__Extract__
+ + + + +

The state into which Victorian debating has lapsed is amply demonstrated by the last debate, and others. Never has the standard fallen so low.

Admitted that formal debate is unsatisfactory as a means of arriving at truth. In debate an opinion is black and white, right or wrong. No compromise is the anvil clanged by all speakers, positive and negative. Emotional thinking, crooked arguments, are the passwords to success. Hence, it would appear that the value of debating practice is not in correct information or valid opinion, but in the exercise it affords to students who intend entering the so-called learned professions. The past success of our Society in this aim is made clear by the number of stalwarts who have risen to the bench and made names for themselves amongst that parasite class whose business it is to give a happy colouring to opinions not their own.

Moribund

Even in this somewhat paltry object modern debating at V.U.C. is showing itself a failure. The aim of past speakers, to disguise a bad case in reasonable clothing, is now defunct. Instead, we find speakers consistently haranguing on that side of the subject which most nearly approximates to their own religious or political creed. The committee may be at fault—or it may be due to individual speakers: the fact remains that speakers from the floor (and they are most to blame) seem to regard the Gym, platform as a small corner of Hyde Park and thump their box accordingly. In the "Election" debate examples of this were glaring.

+ + + + +

__Required actions__
• 1. Do these statements agree with the extract on Victorian debating? Answer yes or no for each and quote the deciding words.
(a) The standard of debating has been lower in the past.
(b) The speakers from the floor carry the most blame.
(c) The value of debating practice appears to lie in correct information.
• 2. Which sentences of the extract on Victorian debating contain the word "debating"? Quote each of them in full, in order.

__Data provided__
+ + + + +

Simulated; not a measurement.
{"formula": "Ag3PtRh3O8", "space_group": "C2/m", "property": "relaxed structure and formation energy", "method": {"name": "r²SCAN", "program": "dft", "known_error": "On oxides and halides in our tests, it missed measured formation enthalpies by 0.07 eV per atom and volumes by 1% on average. Its competing phases and elements may have used any of our builds. Put on one zero, their energies agreed within 0.13 meV per atom in nine of ten, but about one magnetic run in fifty ended in another state."}, "notes": ["A learned potential took the relaxation's first steps, and DFT finished it. No distortion of lower symmetry was looked for, except any that an order of spins or orbitals brings, so the crystal may be unstable against one.", "The values with spin–orbit coupling rest on a further run, with no atom moved. All the others leave it out.", "The hull is built from a list of measured and predicted phases of these elements, in the same method. Most of those were relaxed by a learned potential and then loosely by DFT, which in a few left the potential's cell as it was.", "In our tests the cohesive energies of 22 transition metals missed by 0.4 eV per atom on average, and a compound carries its elements' errors in proportion.", "A label such as Ag1 counts that element's sites, in the structure's order.", "The formation energy is relative to fcc Ag, fcc Pt, fcc Rh and O₂ molecules.", "Our list of phases has no other structure of this formula, so none was compared.", "r²SCAN puts Cu's and Ag's filled d levels too high, so such a compound's gap is typically 0.8 to 1.5 eV too narrow, and can close."], "values": {"formation_energy_eV_per_atom": -0.654, "energy_above_hull_meV_per_atom": 49, "cohesive_energy_eV_per_atom": 4.21, "band_gap_eV": 0.82, "gap_is_direct": false, "least_direct_gap_eV": 0.98, "density_g_per_cm3": 7.78, "volume_Å3_per_atom": 13.6, "magnetic_order": "none", "formation_energy_with_spin_orbit_eV_per_atom": -0.662, "band_gap_with_spin_orbit_eV": 0.85, "least_direct_gap_with_spin_orbit_eV": 1.0, "dimensions_of_bonding": 3, "is_polar": false, "nearest_neighbours_Å": {"Pt–O": 2.03, "Rh–O": 2.04, "Ag–O": 2.09}, "neighbours": {"Ag1 and Ag2": "2 O at 2.09 to 2.10 Å (180° apart) and 4 Ag at 3.08 Å", "Pt": "6 O at 2.03 Å [PtO₆ octahedron, angles 82 to 98°]", "Rh1 and Rh2": "6 O at 2.04 to 2.05 Å [RhO₆ octahedron, angles 81 to 99°]", "O1": "3 Rh at 2.05 Å and 1 Ag at 2.09 Å", "O2": "1 Pt at 2.03 Å and 2 Rh at 2.04 Å", "O3": "1 Pt at 2.03 Å, 2 Rh at 2.04 and 2.05 Å and 1 Ag at 2.10 Å"}, "shortest_distances_of_other_pairs_Å": {"Pt–Rh": 3.08, "Rh–Rh": 3.08, "Ag–Pt": 3.57, "Ag–Rh": 3.57}, "lowest_mixture_of_other_formulas": [{"formula": "AgRhO2", "space_group": "R-3m", "share_of_atoms": 0.711, "formation_energy_eV_per_atom": -0.718, "structure_is_from": "the Materials Project"}, {"formula": "AgPt3O6", "space_group": "Cmmm", "share_of_atoms": 0.222, "formation_energy_eV_per_atom": -0.58, "structure_is_from": "Alexandria"}, {"formula": "RhO2", "space_group": "P4_2/mnm", "share_of_atoms": 0.067, "formation_energy_eV_per_atom": -0.956, "structure_is_from": "the Materials Project"}], "energy_above_that_mixture_meV_per_atom": 49}, "structure": {"cell": {"a": 10.671, "b": 6.165, "c": 7.183, "beta": 120.31}, "sites": [["Ag", "2a", 0, 0, 0], ["Ag", "4e", 0.25, 0.25, 0], ["Pt", "2d", 0, 0.5, 0.5], ["Rh", "2c", 0, 0, 0.5], ["Rh", "4f", 0.25, 0.25, 0.5], ["O", "4i", 0.1114, 0, 0.3373], ["O", "4i", 0.3887, 0, 0.6607], ["O", "8j", 0.1372, 0.2518, 0.6609]], "relaxed_in": "r²SCAN", "before_relaxation": {"source": "a calculated one from the Alexandria database", "space_group": "C2/m", "cell": {"a": 10.84, "b": 6.273, "c": 7.326, "beta": 120.91}, "sites": [["Ag", "2a", 0, 0, 0], ["Ag", "4e", 0.25, 0.25, 0], ["Pt", "2d", 0, 0.5, 0.5], ["Rh", "2c", 0, 0, 0.5], ["Rh", "4f", 0.25, 0.25, 0.5], ["O", "4i", 0.1112, 0, 0.3388], ["O", "4i", 0.3885, 0, 0.6581], ["O", "8j", 0.1381, 0.2514, 0.6596]]}}, "notes_on_the_results": {"notes": ["Through its 6 O, Pt shares edges with 6 Rh. Through its 6 O, each Rh shares edges with 2 Pt and 4 Rh. That count leaves out Ag.", "No lower state came from starting with parallel or opposed spins.", "The band gap is indirect, from the zone-boundary point k = (1, 0, 0) to a point near k = (0.35, 0.41, −0.11). The least direct gap lies at a point near k = (0.24, 0.46, −0.08). Here k is in the reciprocal axes of the conventional cell."]}, "run_times": {"relaxation_and_ground_state": ["The learned potential PET-MAD, first guess at the structure, which DFT may not use (15 atoms): 9 s on 4 vCPUs (AMD EPYC).", "r²SCAN single point, 4 runs (15 atoms): from 10 s (60 k-points, light settings) to 25 s (180 k-points) on 4 vCPUs (AMD EPYC), summing to 66 s.", "r²SCAN single point, 2 runs (15 atoms): 7 s (60 k-points, spin-polarised, light settings) and 10 s (6×6×6 k-mesh) on 16 vCPUs (AMD EPYC).", "r²SCAN relaxation (15 atoms, 100 k-points, 5 steps): 9 s on 16 vCPUs (AMD EPYC).", "r²SCAN single point with band energies, 2 runs (15 atoms, 5×5×5 k-mesh): 8 s (bands at 41 k-points) and 13 s (bands at 180 k-points) on 16 vCPUs (AMD EPYC).", "r²SCAN single point with band energies (15 atoms, 5×5×5 k-mesh, bands at 15 k-points): 12 s on 4 vCPUs (AMD EPYC).", "r²SCAN+SOC single point with band energies (15 atoms, 60 k-points, bands at 13 k-points): 13 s on 16 vCPUs (AMD EPYC).", "Together these used 22 vCPU-minutes."]}}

+ + + + +

__List of answers__
• 1.
(a) No: "Never has the standard fallen so low."
(b) Yes: "speakers from the floor (and they are most to blame)"
(c) No: "the value of debating practice is not in correct information or valid opinion, but in the exercise it affords to students"

• 2.
- "The state into which Victorian debating has lapsed is amply demonstrated by the last debate, and others."
- "Hence, it would appear that the value of debating practice is not in correct information or valid opinion, but in the exercise it affords to students who intend entering the so-called learned professions."
- "Even in this somewhat paltry object modern debating at V.U.C. is showing itself a failure."